The Tech Soft 3D home office is in Bend, Oregon, a mecca for microbrewing. Bringing a custom batch of beer to the COFES Tech Soft 3D meeting has become an annual tradition.

By all account Tech Soft 3D is doing well. It has 350 customers who look to it for foundational 3D graphics technology they incorporate into their products. It is now the reseller for AutoCAD OEM technology from Autodesk and 3D PDF technology from Adobe. Plus it is the creator of HOOPS CAD interoperability technology, still popular 13 years after its debut. Revenue so far this year is 20% above what it was last year, and 2011 was a pretty good year for the private company which does not release financial statements.

But Tech Soft 3D CEO Ron Fritz says the company has a problem. As he explained today at the company’s annual customer meeting at COFES, “It is getting harder and harder to support our customers … there are so many platforms to support today; the matrix of development environments is complex, and growing.” But ever the imp, Fritz immediately adds, “When things get difficult they also get interesting.”

Today Tech Soft 3D is working hard to deliver cloud-based 3D technology their customers can use to build specialized apps. As one developer in the room commented, “Every new customer asks us if we have an iPad application.” Fritz and Tech Soft 3D co-founder Yanick Fluhmann shared screen shots and a short live demo of 3D PDF technology running as a cloud-based iPad app, using Microsoft Azure as the cloud platform. “We don’t have a clue what we are doing here,” deadpanned Fritz. “We need you to tell us what we need to give you.”

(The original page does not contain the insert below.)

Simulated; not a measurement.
{"formula": "Nb3Fe3N", "space_group": "Fd-3m", "property": "magnetic moments under pressure", "method": {"name": "r²SCAN, from cells of slightly less and more volume with the shape and atoms relaxed, at 0 K", "program": "dft", "known_error": "In our tests of r²SCAN on three strongly magnetic metals, the net moment's fall with pressure was within 12% of the measured one in two of them, but three times too small in YFe₂, and in 29 crystals whose d ln m/d ln V was 1 or more, another meta-GGA found no magnetic order in half, and typically differed by a factor of two in the rest."}, "notes": ["The remaining notes are on the crystal's structure and ground state.", "r²SCAN can give a metal moments that are too large, or that the real one lacks, and can choose the wrong order."], "structure": {"origin_choice": 2, "cell": {"a": 11.442}, "sites": [["Nb", "48f", 0.4348, 0.125, 0.125], ["Fe", "16c", 0, 0, 0], ["Fe", "32e", 0.2048, 0.2048, 0.2048], ["N", "16d", 0.5, 0.5, 0.5]], "relaxed_in": "r²SCAN", "starting_structure": "a calculated one from the Materials Project"}, "values": {"log_moment_slope_with_log_volume": 0.97, "hydrostatic_bulk_modulus_GPa": 216}, "ground_state": {"method": "r²SCAN", "program": "dft", "energy_above_hull_meV_per_atom": 0, "magnetic_order": "ferromagnetic"}, "notes_on_the_results": {"notes": ["With 2% less and more volume (steps of 0.02 in ln V), and the shape and atoms relaxed, in the same magnetic order, the pressure changes by +4.51 and −4.13 GPa, which is a bulk modulus of 216 GPa.", "The integral of the spin density's size, which is 1.35 μB per atom, changes by −1.94% when squeezed and by +1.95% when stretched, so d ln m/d ln V is 0.97. The net moment changes by −0.010 and +0.003 μB per formula unit."]}, "run_times": {"this_property": ["r²SCAN relaxation in a fixed cell, 3 runs (28 atoms, 6×6×6 k-mesh, spin-polarised, 3 steps): 41 to 48 s each on 16 vCPUs (AMD EPYC), summing to 2.2 min."]}}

“The twilight of the desktop phase is upon us,” said Fluhmann. Developers of sophisticated applications for manufacturing, construction and other technical applications need to tell Tech Soft 3D exactly what they need to build mobile apps. One developer there, who has the largest aerospace companies among its users, told of seeing printed images of 3D assemblies taped up everywhere surrounding the assembly of a passenger jet. “If ever there was a use case for a mobile app, there it is.”

“You are seeing this technology while the paint is still wet,” said Fritz, who saw the software in use for the first time only yesterday. “We are sure the result will be more than the sum of its parts, but we need you to tell us what some of those parts should be. … We want to help you unlock CAD data in new and interesting ways.”